Ambulance chasers
Some years ago I was called an ambulance chaser in an article that was published in Money Management magazine – an event that I took great exception to at the time and something that still makes me angry when I think about it today.
Today’s editorial in the AFR about the ANZ bank fees case used that term to describe the lawyers who had acted against ANZ (interestingly, I’m not sure if this term was meant to apply to the Barristers who argued it for the claimant – one of those Barristers being one of most highly regarded barristers in Australia).
The thrust of the editorial is that an orgy of ambulance-chasing class action lawyers have cobbled together a case that clearly defies all common sense and more importantly propriety – particularly that they have had the temerity to suggest that fees charged by powerful institutions such as banks should be subject to oversight. The reality is that these lawyers were successful before a Federal Court Judge, they were able to get special leave to appeal to the High Court and they lost 4-1 in the High Court – that is, they were able to persuade one High Court Judge as to their position – it’s hardly fair (it is, in fact, ridiculous) to imply that the case put forward by them had no merit.

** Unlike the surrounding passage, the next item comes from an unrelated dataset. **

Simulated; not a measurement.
{"formula": "MgCo2F6", "space_group": "R3", "property": "infrared spectrum", "method": {"name": "r²SCAN+U (U = 2.3 eV on Co), from the harmonic vibrations at Γ and the Born charges, with those charges from Berry phases, and with the electronic permittivity in PBEsol+U (U = 3.32 eV on Co)", "program": "dft", "known_error": "In our tests of r²SCAN on 200 measured infrared and Raman lines of 41 crystals, half of the frequencies were within 1.6% and nine in ten within 7%, soft ones worst, but no intensity was compared with a measurement; none of those tests was on a magnet."}, "notes": ["By symmetry, the optical modes are 8A + 8E, seen in both Raman and infrared spectra.", "Only a few kinds of bond are examined in naming a mode's motion, so it may also stretch others.", "The lines are at their harmonic, transverse frequencies. Stability away from Γ wasn't calculated. Intensities are areas, averaged over directions and for a mole of the formula as it's written. A relative one has the largest as 100. Brackets give the direction of the field that is absorbed. Only the main shares of the kinetic energy are given.", "The remaining notes are on the crystal's structure and ground state.", "In our tests on five chlorides and bromides, the gap in r²SCAN with a U was up to 1.5 eV too narrow. We have tested no fluoride, whose gap may be several eV too narrow.", "r²SCAN+U can choose the wrong magnetic order, or give one to a crystal that really has none."], "caution": "Some of these results are doubtful; see the notes after them.", "structure": {"cell": {"a": 5.224, "c": 13.947}, "sites": [["Mg", "3a", 0, 0, 0], ["Co", "3a", 0, 0, 0.3029], ["Co", "3a", 0, 0, 0.5052], ["F", "9b", 0.0275, 0.3444, 0.5808], ["F", "9b", 0.0648, 0.7131, 0.0706]], "relaxed_in": "r²SCAN+U (U = 2.3 eV on Co)", "starting_structure": "a calculated one from the Alexandria database"}, "values": {"infrared_active_lines": 16, "strongest_line_cm-1": 395, "its_intensity_km_per_mol": 683, "total_intensity_km_per_mol": 2119, "highest_polar_longitudinal_frequency_cm-1": 552, "lines": [{"frequency_cm-1": 153, "symmetry": "E (⊥ c)", "relative_intensity": 0, "raman_active": true, "kinetic_energy": "F 94%"}, {"frequency_cm-1": 184, "symmetry": "A (∥ c)", "relative_intensity": 10, "raman_active": true, "kinetic_energy": "Co 49%, F 35%, Mg 16%"}, {"frequency_cm-1": 199, "symmetry": "E (⊥ c)", "relative_intensity": 0, "raman_active": true, "kinetic_energy": "Co 74%, F 24%"}, {"frequency_cm-1": 202, "symmetry": "A (∥ c)", "relative_intensity": 8, "raman_active": true, "kinetic_energy": "F 78%"}, {"frequency_cm-1": 214, "symmetry": "A (∥ c)", "relative_intensity": 6, "raman_active": true, "kinetic_energy": "F 62%, Co 37%"}, {"frequency_cm-1": 229, "symmetry": "E (⊥ c)", "relative_intensity": 15, "raman_active": true, "kinetic_energy": "F 88%"}, {"frequency_cm-1": 271, "symmetry": "E (⊥ c)", "relative_intensity": 8, "raman_active": true, "kinetic_energy": "F 76%, Co 15%"}, {"frequency_cm-1": 293, "symmetry": "A (∥ c)", "relative_intensity": 15, "raman_active": true, "kinetic_energy": "F 65%, Co 27%", "motion": "stretches Co–F"}, {"frequency_cm-1": 306, "symmetry": "E (⊥ c)", "relative_intensity": 9, "raman_active": true, "kinetic_energy": "F 88%", "motion": "stretches Co–F"}, {"frequency_cm-1": 348, "symmetry": "E (⊥ c)", "relative_intensity": 14, "raman_active": true, "kinetic_energy": "F 52%, Co 32%, Mg 16%", "motion": "stretches Co–F"}, {"frequency_cm-1": 364, "symmetry": "A (∥ c)", "relative_intensity": 9, "raman_active": true, "kinetic_energy": "F 70%, Co 25%", "motion": "stretches Co–F"}, {"frequency_cm-1": 382, "symmetry": "A (∥ c)", "relative_intensity": 34, "raman_active": true, "kinetic_energy": "F 58%, Mg 38%", "motion": "stretches Mg–F"}, {"frequency_cm-1": 395, "symmetry": "E (⊥ c)", "relative_intensity": 100, "raman_active": true, "kinetic_energy": "F 65%, Mg 23%", "motion": "stretches Co–F"}, {"frequency_cm-1": 452, "symmetry": "A (∥ c)", "relative_intensity": 20, "raman_active": true, "kinetic_energy": "F 90%", "motion": "stretches Co–F"}, {"frequency_cm-1": 459, "symmetry": "E (⊥ c)", "relative_intensity": 59, "raman_active": true, "kinetic_energy": "F 69%, Mg 27%", "motion": "stretches Mg–F and Co–F"}, {"frequency_cm-1": 493, "symmetry": "A (∥ c)", "relative_intensity": 0, "raman_active": true, "kinetic_energy": "F 98%", "motion": "stretches Co–F"}]}, "ground_state": {"method": "r²SCAN+U", "program": "dft", "energy_above_hull_meV_per_atom": 90, "magnetic_order": "antiferromagnetic"}, "notes_on_the_results": {"notes": ["Those differ slightly, which adds to the error of any difference between the runs, and can by itself fail a check.", "HSE06 gave no electronic permittivity. In HSE06 this magnet came out with no gap, or almost none. Its states weren't searched in that functional, so that needn't be the lowest. So PBEsol stood in for HSE06, with a U of 3.32 eV on Co. In our tests PBEsol+U's value was 8 to 34% above HSE06's in seven magnets, and 81% in one with a narrow gap, so it doesn't compare well with another crystal's in HSE06.", "The Born charges, as means over directions and each element's atoms, are 2.07 for Mg, 2.15 for Co and −1.06 for F. A line's dipole needn't follow from the mean Born charges, since their principal values run from −1.54 to −0.65 for F."]}, "run_times": {"this_property": ["r²SCAN+U finite-difference Γ-point phonons with their ground state (18 atoms, 49 k-points, spin-polarised): 12 min on 16 vCPUs (Intel Xeon).", "r²SCAN+U single point with Berry-phase polarisation, 19 runs (18 atoms, 5×5×5 k-mesh, spin-polarised): 17 to 75 s each on 16 vCPUs, summing to 15 min.", "HSE06 single point (18 atoms, 16 k-points, spin-polarised): 4.7 min on 16 vCPUs (Intel Xeon).", "PBEsol+U single point (18 atoms, 49 k-points, spin-polarised): 36 s on 4 vCPUs (Intel Xeon).", "PBEsol+U search for the lowest filling of the orbitals, 2 runs (18 atoms, 16 k-points, spin-polarised, light settings): 7 to 38 s each on 4 vCPUs (Intel Xeon).", "PBEsol+U single point, 3 runs (18 atoms, spin-polarised): from 10 s (32 k-points, light settings) to 14 s (49 k-points) on 4 vCPUs (Intel Xeon), summing to 35 s.", "PBEsol+U single point (18 atoms, 196 k-points, spin-polarised): 12 s on 16 vCPUs (Intel Xeon).", "PBEsol+U single point with band energies, 2 runs (18 atoms, 196 k-points, spin-polarised): 18 s (bands at 47 k-points) and 18 s (bands at 10 k-points) on 16 vCPUs (Intel Xeon).", "PBEsol+U DFPT permittivity and Born charges with their ground state (18 atoms, 49 k-points, spin-polarised): 5.5 min on 16 vCPUs (Intel Xeon).", "Together these used 10 vCPU-hours."]}}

More generally, the use of the term ambulance chaser is an offensive slur – I know that Banks would like to live in a world when the only people that were allowed to use the legal system were them when they want to sue a customer but perhaps the AFR might consider whether it is conceivable that a person could have a legitimate claim against a Bank and that a lawyer who acts for that person is not, by definition, an ambulance chaser.